20.      In relation to an interlocutory application brought in the Work Health Court the presiding magistrate made a ruling as to who was dux Litis with respect to the application by the appellant for an appeal against the employer’s decision to reduce his payments. The magistrate ruled that:

1.   The worker is dux Litis on the evidence generally.

 

2.   At the conclusion of the evidence the employer bears the onus of proving, on the balance of probabilities, that the worker has ceased to be totally incapacitated for work.

 

3.   At the conclusion of the evidence the employer bears the onus of proving, on the balance of probabilities,

 

(a)  that the worker is partially recovered from his injury;

 

(b)  that the worker is fit to resume his duties as service manager with the employer; or

 

(c)  that the worker’s incapacity as a result of the work injury, for an unrestricted range of work is 30%; and that as a result of (a), (b) and (c) the worker has a capacity to earn at least $410.30 per week in work reasonably available to him in accordance with ss65 and 68 of the Work Health Act.

 

21.      The appellant challenged this ruling so far as the first part of the ruling is concerned as to who should be dux Litis.
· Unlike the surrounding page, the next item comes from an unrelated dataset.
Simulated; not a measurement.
{"formula": "BaIrGe3", "space_group": "I4mm", "property": "Bader charges", "method": {"name": "r²SCAN, with Bader's analysis of the density", "program": "our DFT code", "known_error": "In our tests on over 100 crystals, our DFT code's and VASP's mean charges of an element differed by 0.01 e in the median, and by about 0.3 e at most, in perchlorates, where our DFT code's match a calculation with all the electrons."}, "notes": ["Sites are numbered by element in the order of the structure's list, and are given only where an element's atoms differ by 0.05 e or more.", "A Bader charge is not an oxidation state: in a salt it's usually smaller, and in an alloy it also counts how the atoms share the space.", "Our own script averages the atoms' charges, and gives any maximum of the density on a bond between two like atoms of a non-metal or metalloid to those atoms.", "Electrons between the atoms, as in an electride, count as an atom's unless the density has a maximum there.", "The values leave out spin–orbit coupling."], "values": {"mean_charges_e": {"Ba": 1.24, "Ir": -1.08, "Ge": -0.05}, "charges_of_unlike_sites_e": {"Ge1": -0.21, "Ge2": 0.02}, "mean_basin_volumes_Å3": {"Ba": 23.8, "Ir": 23.9, "Ge": 19.6}}, "structure": {"cell": {"a": 4.564, "c": 10.234}, "sites": [["Ba", "2a", 0, 0, 0], ["Ir", "2a", 0, 0, 0.3482], ["Ge", "2a", 0, 0, 0.5882], ["Ge", "4b", 0, 0.5, 0.2473]], "relaxed_in": "r²SCAN", "starting_structure": "a calculated one from the Materials Project"}, "ground_state": {"method": "r²SCAN", "program": "our DFT code", "energy_above_hull_meV_per_atom": 0, "magnetic_order": "none"}, "run_times": {"this_property": ["Our DFT code, r²SCAN single point with Bader charges (5 atoms, 864 k-points): 21 s on 4 vCPUs (Intel Xeon)."]}}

22.      On appeal the appellant submitted that where there is an appeal to the Work Health Court from an employer’s decision to cancel or reduce payments of compensation under s 69 of the Act the employer bears the onus of proving a change in circumstances and therefore becomes dux Litis in the appeal to the Work Health C ourt.[8]

23.      The respondent’s main submission was that the appellant had raised issues in the application other than the issues concerned in the appeal, and as these issues included a claim that the appellant’s incapacity was on-going, the issues were not confined to the question of the appellant’s incapacity as at the date of the Form 5 notice, and therefore it could not be shown that the magistrate’s discretion miscarried.

24.      The appellant submitted that even in cases where the applicant has the onus of proof in relation to some issues, he should not be compelled to be dux Litis in relation to issues on which he does not bear the onus.

25.      The respondent submitted that it is only where the onus of proof lies on the respondent on all issues that the respondent is dux Litis.[9]

26.      In his reasons for judgment, Milden J made reference to the following passage from Shaw v Beck (1853) 8 Exchequer 392 at 398, 155 ER 1401 at 1403, per Pollock CB:

Where there are several issues, some of which are upon the plaintiff and some upon the defendant, the plaintiff may begin by proving only those which are upon him, leaving it to the defendant to give evidence in support of those issues upon which he intends to rely; and the plaintiff may then rebut the facts upon which the defendant has adduced in support of his defence.

27.      His Honour pointed out that this passage was cited with approval by Marks J in Protean Holdings at 190. His Honour added that he had in fact applied that approach in Hart v Wren.

28.      However, his Honour stressed that the rule was not immutable:

The practice is based on general convenience; it depends upon the issues raised as set out in the pleadings, and as Singleton LJ pointed out in Beavis v Dawson (1957) 1 QB 195 at 204:

…the question arises as to what is the most convenient way of dealing with the matter in the interests of justice, in the interests of the parties and from the point of view of the court. Those interests are really all the same. If, after hearing submissions, the Judge decides that one course is preferable to another, his decision should in general be treated as final.

29.      Mildren J made the point that in considering the question of convenience the court will usually give great weight to whether the applicant is called upon to prove a negative.

30.      In disposing of the appeal, his Honour stated:

Although, technically speaking, the appellant by disputing the notice would be called upon to show at the time of the notice there were no changed circumstances – that is, that the appellant remained totally incapacitated – that is not an unusual matter for a worker to have to prove in workmen’s compensation proceedings and does not present the appellant with forensic difficulties. The grounds upon which the notice was given are known and the appellant is entitled to a copy of the opinion of Mr Schaeffer, upon which the notice is based.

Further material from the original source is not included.